WORK ORDER » Where the records hold the string "Formula", show the whole line it sits on.
--------
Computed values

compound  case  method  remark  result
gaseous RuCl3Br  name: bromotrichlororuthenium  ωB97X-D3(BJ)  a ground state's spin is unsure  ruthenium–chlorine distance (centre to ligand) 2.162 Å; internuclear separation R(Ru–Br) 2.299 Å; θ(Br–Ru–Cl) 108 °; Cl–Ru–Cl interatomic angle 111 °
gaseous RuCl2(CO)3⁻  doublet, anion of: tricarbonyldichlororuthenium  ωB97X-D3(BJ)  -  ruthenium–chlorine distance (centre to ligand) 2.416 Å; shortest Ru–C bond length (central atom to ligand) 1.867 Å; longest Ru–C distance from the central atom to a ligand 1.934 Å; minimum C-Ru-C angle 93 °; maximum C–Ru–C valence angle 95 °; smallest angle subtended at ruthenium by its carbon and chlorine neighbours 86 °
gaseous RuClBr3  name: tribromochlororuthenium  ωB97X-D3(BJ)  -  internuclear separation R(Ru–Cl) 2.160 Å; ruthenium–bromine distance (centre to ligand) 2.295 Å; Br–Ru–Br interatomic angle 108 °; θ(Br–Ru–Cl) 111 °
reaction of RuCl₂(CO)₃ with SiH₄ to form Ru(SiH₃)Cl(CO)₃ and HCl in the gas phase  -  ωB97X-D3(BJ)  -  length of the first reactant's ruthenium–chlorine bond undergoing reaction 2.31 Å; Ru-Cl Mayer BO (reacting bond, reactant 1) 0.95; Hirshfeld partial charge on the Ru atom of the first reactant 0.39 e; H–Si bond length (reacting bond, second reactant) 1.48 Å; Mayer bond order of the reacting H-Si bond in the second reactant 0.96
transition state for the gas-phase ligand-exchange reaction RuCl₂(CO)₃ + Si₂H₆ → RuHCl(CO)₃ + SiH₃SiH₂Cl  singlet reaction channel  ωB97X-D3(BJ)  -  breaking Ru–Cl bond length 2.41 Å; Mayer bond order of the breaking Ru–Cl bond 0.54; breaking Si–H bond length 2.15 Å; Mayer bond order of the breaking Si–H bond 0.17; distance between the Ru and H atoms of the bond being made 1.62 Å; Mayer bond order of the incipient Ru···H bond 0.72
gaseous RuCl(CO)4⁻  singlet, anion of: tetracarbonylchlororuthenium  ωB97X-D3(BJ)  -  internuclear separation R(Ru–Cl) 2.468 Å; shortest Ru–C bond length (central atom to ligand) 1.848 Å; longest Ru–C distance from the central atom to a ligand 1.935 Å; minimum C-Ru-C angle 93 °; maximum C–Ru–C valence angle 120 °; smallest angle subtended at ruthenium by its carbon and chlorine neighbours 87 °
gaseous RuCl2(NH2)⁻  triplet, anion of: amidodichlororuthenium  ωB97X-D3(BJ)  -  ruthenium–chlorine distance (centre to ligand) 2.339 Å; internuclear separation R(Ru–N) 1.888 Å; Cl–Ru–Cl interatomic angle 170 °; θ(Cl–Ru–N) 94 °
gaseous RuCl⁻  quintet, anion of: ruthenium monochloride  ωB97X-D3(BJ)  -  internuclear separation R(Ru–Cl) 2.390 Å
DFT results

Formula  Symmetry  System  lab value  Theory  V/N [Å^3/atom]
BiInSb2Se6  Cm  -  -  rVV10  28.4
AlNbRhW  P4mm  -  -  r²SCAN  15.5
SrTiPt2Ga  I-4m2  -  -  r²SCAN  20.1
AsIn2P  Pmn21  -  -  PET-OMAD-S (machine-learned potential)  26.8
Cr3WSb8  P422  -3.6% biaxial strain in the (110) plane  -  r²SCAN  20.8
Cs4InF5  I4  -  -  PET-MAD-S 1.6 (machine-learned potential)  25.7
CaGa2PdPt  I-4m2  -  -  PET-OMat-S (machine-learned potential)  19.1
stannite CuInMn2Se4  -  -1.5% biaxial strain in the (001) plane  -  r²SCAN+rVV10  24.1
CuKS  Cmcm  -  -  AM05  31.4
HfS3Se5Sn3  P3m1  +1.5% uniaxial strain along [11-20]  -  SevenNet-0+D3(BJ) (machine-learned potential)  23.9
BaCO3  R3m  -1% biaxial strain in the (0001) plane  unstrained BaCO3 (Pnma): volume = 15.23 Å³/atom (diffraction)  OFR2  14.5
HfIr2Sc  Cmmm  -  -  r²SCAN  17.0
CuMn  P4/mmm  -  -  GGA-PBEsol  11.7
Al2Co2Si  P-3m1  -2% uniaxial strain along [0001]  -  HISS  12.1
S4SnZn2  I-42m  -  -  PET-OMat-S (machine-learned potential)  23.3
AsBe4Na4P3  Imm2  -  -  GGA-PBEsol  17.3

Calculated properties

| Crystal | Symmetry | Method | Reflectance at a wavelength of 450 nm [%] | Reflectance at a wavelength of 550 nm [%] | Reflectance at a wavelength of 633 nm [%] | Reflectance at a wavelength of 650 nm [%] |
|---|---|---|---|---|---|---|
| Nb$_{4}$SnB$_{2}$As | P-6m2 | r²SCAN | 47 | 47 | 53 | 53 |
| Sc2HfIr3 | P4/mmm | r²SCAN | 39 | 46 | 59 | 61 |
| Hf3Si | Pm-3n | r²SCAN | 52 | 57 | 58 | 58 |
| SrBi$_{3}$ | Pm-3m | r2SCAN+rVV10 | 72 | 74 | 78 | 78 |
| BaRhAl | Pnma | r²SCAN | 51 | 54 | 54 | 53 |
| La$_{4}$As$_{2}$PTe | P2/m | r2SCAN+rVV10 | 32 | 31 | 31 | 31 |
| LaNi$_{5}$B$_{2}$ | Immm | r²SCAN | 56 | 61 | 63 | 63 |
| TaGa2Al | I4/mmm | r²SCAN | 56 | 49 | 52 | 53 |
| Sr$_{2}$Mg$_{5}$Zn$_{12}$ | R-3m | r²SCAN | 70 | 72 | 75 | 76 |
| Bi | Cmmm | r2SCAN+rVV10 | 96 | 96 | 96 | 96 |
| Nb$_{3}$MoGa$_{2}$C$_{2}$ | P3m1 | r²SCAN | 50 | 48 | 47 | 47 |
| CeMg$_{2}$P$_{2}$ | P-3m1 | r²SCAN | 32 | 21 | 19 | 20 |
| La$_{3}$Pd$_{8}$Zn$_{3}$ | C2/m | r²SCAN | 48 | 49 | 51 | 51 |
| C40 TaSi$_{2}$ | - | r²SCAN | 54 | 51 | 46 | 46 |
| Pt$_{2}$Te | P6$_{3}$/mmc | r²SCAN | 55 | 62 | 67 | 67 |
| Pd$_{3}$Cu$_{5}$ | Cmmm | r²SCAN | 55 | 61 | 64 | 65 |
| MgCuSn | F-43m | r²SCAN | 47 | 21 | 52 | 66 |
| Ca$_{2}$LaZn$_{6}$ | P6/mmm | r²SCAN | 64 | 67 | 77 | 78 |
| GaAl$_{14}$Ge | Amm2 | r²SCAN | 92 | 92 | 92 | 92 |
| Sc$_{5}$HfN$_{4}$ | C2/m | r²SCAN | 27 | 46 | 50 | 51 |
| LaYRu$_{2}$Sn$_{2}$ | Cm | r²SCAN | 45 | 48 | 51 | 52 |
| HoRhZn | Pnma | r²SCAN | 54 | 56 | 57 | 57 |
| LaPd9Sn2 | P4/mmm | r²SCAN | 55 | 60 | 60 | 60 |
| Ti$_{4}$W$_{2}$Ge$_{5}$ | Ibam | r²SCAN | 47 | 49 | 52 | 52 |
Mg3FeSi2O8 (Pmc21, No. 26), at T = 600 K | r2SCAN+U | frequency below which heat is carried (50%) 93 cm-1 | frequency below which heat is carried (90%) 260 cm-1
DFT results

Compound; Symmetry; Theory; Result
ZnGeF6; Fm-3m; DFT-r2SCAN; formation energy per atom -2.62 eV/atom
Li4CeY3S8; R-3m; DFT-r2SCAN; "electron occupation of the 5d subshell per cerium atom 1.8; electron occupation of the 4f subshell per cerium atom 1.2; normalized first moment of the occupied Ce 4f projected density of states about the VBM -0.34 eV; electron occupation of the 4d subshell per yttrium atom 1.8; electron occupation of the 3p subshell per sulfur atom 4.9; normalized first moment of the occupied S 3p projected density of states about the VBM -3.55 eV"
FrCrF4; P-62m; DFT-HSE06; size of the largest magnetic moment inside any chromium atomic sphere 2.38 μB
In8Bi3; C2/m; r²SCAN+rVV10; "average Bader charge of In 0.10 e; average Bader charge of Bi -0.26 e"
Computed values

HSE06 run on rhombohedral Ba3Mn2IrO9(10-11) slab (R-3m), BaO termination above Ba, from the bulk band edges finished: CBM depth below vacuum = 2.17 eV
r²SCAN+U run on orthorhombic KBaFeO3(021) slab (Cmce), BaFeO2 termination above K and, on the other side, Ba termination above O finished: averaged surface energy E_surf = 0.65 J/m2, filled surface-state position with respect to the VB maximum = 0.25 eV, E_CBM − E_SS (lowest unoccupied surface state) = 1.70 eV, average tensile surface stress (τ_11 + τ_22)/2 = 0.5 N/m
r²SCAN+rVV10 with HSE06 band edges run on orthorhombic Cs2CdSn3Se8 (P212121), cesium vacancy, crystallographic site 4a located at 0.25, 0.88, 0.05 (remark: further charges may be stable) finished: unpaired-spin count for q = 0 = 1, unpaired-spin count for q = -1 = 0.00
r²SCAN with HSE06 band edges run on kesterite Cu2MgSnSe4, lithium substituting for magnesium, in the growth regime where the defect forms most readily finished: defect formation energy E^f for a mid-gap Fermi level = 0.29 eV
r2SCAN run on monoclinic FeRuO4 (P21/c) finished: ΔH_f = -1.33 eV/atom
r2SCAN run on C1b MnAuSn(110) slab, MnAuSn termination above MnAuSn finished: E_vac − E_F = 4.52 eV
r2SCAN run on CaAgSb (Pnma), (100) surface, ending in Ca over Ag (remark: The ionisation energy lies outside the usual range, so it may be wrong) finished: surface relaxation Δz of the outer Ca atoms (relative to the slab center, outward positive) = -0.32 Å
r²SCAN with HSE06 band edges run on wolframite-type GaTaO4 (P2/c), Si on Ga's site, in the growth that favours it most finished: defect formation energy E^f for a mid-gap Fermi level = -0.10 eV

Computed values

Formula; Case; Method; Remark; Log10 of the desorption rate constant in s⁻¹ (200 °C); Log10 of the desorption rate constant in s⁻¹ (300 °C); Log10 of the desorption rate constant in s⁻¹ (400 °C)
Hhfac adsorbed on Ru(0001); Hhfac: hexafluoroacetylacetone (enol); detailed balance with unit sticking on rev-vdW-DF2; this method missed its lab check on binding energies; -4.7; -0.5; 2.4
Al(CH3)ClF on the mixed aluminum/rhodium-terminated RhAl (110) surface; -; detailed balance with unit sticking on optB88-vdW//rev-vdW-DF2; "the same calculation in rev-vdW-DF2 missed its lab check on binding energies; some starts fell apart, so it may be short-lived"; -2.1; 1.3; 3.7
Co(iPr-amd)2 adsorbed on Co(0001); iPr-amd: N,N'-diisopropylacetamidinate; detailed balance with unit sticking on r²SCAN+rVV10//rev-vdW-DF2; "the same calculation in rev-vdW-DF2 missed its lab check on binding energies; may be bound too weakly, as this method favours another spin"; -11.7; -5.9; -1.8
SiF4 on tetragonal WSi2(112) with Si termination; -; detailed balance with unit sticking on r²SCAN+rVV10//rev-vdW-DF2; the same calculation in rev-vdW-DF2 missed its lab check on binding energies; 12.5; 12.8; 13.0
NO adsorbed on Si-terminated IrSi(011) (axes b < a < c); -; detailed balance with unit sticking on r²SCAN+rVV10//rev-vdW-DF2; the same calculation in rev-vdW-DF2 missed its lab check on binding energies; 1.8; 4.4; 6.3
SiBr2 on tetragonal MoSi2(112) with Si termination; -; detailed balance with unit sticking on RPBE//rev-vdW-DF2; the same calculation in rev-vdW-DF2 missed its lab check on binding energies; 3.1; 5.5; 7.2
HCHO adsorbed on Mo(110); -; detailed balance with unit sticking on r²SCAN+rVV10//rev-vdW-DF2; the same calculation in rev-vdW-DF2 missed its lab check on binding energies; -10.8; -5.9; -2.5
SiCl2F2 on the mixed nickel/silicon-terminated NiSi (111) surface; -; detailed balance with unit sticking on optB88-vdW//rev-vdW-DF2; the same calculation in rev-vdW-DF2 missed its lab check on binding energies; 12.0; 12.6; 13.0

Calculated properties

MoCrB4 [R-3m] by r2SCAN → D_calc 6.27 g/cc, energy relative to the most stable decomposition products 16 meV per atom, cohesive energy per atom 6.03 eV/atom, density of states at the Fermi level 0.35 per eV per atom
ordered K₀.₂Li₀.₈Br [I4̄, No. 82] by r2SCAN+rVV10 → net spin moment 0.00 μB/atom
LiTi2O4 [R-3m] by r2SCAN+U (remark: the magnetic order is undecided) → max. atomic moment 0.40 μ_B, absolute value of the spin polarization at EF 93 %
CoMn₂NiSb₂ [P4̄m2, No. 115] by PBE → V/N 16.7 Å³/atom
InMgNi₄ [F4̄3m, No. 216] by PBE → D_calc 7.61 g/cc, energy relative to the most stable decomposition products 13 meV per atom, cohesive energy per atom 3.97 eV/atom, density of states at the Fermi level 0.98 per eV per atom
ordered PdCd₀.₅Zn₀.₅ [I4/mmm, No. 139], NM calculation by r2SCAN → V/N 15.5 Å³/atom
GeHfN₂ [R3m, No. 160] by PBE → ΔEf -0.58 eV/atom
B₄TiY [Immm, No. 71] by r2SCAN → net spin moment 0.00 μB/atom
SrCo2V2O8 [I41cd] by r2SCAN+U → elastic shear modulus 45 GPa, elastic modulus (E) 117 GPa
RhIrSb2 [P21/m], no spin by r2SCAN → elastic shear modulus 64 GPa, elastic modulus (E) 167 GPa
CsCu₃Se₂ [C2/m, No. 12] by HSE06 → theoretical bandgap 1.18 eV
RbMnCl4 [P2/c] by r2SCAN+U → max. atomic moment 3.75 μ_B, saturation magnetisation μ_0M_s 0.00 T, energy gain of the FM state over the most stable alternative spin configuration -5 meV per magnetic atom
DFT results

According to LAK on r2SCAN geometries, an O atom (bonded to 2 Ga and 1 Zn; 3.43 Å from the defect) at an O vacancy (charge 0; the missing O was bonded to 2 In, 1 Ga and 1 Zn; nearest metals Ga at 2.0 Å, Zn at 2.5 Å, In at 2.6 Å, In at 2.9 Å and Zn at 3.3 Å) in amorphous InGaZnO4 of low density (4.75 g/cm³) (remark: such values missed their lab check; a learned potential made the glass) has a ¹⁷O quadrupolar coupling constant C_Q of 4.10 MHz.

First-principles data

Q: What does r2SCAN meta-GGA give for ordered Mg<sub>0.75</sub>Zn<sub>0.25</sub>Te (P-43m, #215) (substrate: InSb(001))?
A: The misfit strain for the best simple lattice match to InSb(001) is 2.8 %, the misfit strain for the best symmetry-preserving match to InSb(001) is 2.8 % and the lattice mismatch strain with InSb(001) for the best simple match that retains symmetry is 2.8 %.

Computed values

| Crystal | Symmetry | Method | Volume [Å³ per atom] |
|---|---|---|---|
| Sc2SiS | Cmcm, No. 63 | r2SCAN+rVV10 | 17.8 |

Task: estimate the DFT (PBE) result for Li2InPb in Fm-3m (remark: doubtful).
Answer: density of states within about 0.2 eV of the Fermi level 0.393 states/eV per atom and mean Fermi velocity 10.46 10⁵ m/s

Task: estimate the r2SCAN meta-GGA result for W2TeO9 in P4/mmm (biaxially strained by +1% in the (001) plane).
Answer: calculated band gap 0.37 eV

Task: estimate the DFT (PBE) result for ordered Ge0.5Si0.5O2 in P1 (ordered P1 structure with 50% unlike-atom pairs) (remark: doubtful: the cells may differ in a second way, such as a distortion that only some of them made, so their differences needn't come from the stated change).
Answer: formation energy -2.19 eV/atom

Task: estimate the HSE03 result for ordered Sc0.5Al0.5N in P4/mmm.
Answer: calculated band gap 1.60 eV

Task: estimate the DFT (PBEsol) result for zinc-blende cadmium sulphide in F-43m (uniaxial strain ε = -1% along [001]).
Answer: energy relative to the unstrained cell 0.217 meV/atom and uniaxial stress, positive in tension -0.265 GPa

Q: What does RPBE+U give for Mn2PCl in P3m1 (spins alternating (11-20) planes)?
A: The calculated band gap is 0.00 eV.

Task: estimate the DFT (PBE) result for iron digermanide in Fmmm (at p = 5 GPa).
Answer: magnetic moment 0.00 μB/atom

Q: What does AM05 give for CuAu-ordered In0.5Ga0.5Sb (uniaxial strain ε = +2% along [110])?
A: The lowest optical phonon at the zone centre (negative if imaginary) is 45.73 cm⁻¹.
--------
RESPONSE TO THE EXERCISE »
Formula  Symmetry  System  lab value  Theory  V/N [Å^3/atom]
Formula; Case; Method; Remark; Log10 of the desorption rate constant in s⁻¹ (200 °C); Log10 of the desorption rate constant in s⁻¹ (300 °C); Log10 of the desorption rate constant in s⁻¹ (400 °C)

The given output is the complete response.